Botswana economy returning to good heath

A year before the 2009 global financial crisis hit, Botswana’s trade balance was 8 percent of GDP and when disaster struck, it plummeted to negative 7.5 percent. The current account balance in 2008 was 10.2 percent of GDP and the following year it dropped to negative 3.0 percent. Fast-forward to 2013: trade balance is at 8.1 percent and the current account balance at 17.5 percent.

From a low of $5204 in 2009, per capita GDP was $7059 last year. Agricultural output as a share of GDP was 2.0 percent in 2005 rising to 2.9 in 2012, manufacturing’s was 5.5 percent in 2005 and in 2012, shot up to 6.4 percent while services’ was 50.3 percent in 2005 rose to 61.8 percent in 2012. Household expenditure as a share of GDP in 2005 was 36.1 percent and rose to 52.0 percent in 2012. From a high of 26.1 percent in 2009, outstanding debt as a percentage of GDP dropped to 22.6 last year.

These figures are drawn from the sixth and latest edition of the African Statistical Yearbook 2014 which is jointly produced by the African Development Bank (AfDB), the African Union Commission (AUC), and the United Nations Economic Commission for Africa (ECA).

However, in no way is Botswana’s recovery complete because some areas of the economy still need to be nursed back to their pre-recession condition. Globally integrated SADC economies – like Botswana and South Africa, were the worst affected by the global economic crisis and went into recession in 2009. In 2005, Botswana’s GDP growth rate was 4.6 percent and two years later was 8.7 percent. When the 2009 recession hit, it fell to negative 7.8 percent, shot to 8.6 percent the following year, dropped to 6.1 percent in 2011, 4.2 percent in 2012 and was 5.4 last year.

There has been a dramatic decrease in official development assistance: from a high of US$368.5 per capita in 2008 it has been steadily decreasing and was $39.8 last year.
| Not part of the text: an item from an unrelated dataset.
"charge": -0.64, "hydrogen_bonds_accepted": 0}, {"atoms": "Si2–O1", "group": "OH", "length_ang": 1.62, "bond_order": 0.81, "charge": -0.97, "hydrogen_bonds_accepted": 0, "angle_from_the_leaving_atom": 95}, {"atoms": "Si2–F3", "group": "F", "length_ang": 1.634, "bond_order": 0.59, "charge": -0.61, "hydrogen_bonds_accepted": 0, "angle_from_the_leaving_atom": 91}, {"atoms": "Si2–F4", "group": "F", "length_ang": 1.633, "bond_order": 0.59, "charge": -0.61, "hydrogen_bonds_accepted": 0, "angle_from_the_leaving_atom": 91}, {"atoms": "Si2–O7", "group": "OH₂", "length_ang": 1.906, "bond_order": 0.4, "charge": -0.73, "hydrogen_bonds_accepted": 0, "angle_from_the_leaving_atom": 171}]}, {"point": "saddle 4", "what": "Between the two ends of its descents, H13 moves from O7 to O6 and H17 moves from O6 to O9.", "unstable_mode_per_cm": "944i", "that_mode_mostly_changes": ["O9–H17", "O6–H17"], "free_energy_at_25_C_kJ_per_mol": {"ωB97M-V": -1.5, "PBE0-D3(BJ)": -4.7, "r²SCAN-D4": -16.0, "LC-ωPBE-D3(BJ)": -2.0, "CCSD(T)": 8.1, "ωB97M-V in C-PCM": -9.5}, "energy_without_thermal_terms_by_ωB97M-V_kJ_per_mol": -69.9, "note": "By ωB97M-V, with the thermal terms, it lies under a neighbouring minimum, and so is no barrier from that side.", "centre": "Si2", "centre's_charge": 2.02, "centre's_neighbours": [{"atoms": "Si2–F5", "group": "F, which leaves", "length_ang": 1.678, "bond_order": 0.54, "charge": -0.64, "hydrogen_bonds_accepted": 0}, {"atoms": "Si2–O1", "group": "OH", "length_ang": 1.634, "bond_order": 0.78, "charge": -0.95, "hydrogen_bonds_accepted": 0, "angle_from_the_leaving_atom": 93}, {"atoms": "Si2–F3", "group": "F", "length_ang": 1.637, "bond_order": 0.58, "charge":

FDI inflows dropped from a high of $488.6 per capita in 2009 to $311.4 in 2013.

International tourist arrivals have been steadily going up. However, tourism’s contribution to GDP has yet to reach its high of 10.5 percent in 2008. Its total contribution to employment was 9.8 percent last year which is 3.2 percent lower than its 2007 level.

The country’s population growth has also led to an increase in the number of the economically active whose number rose from 941 000 in 2007 to 1 million last year.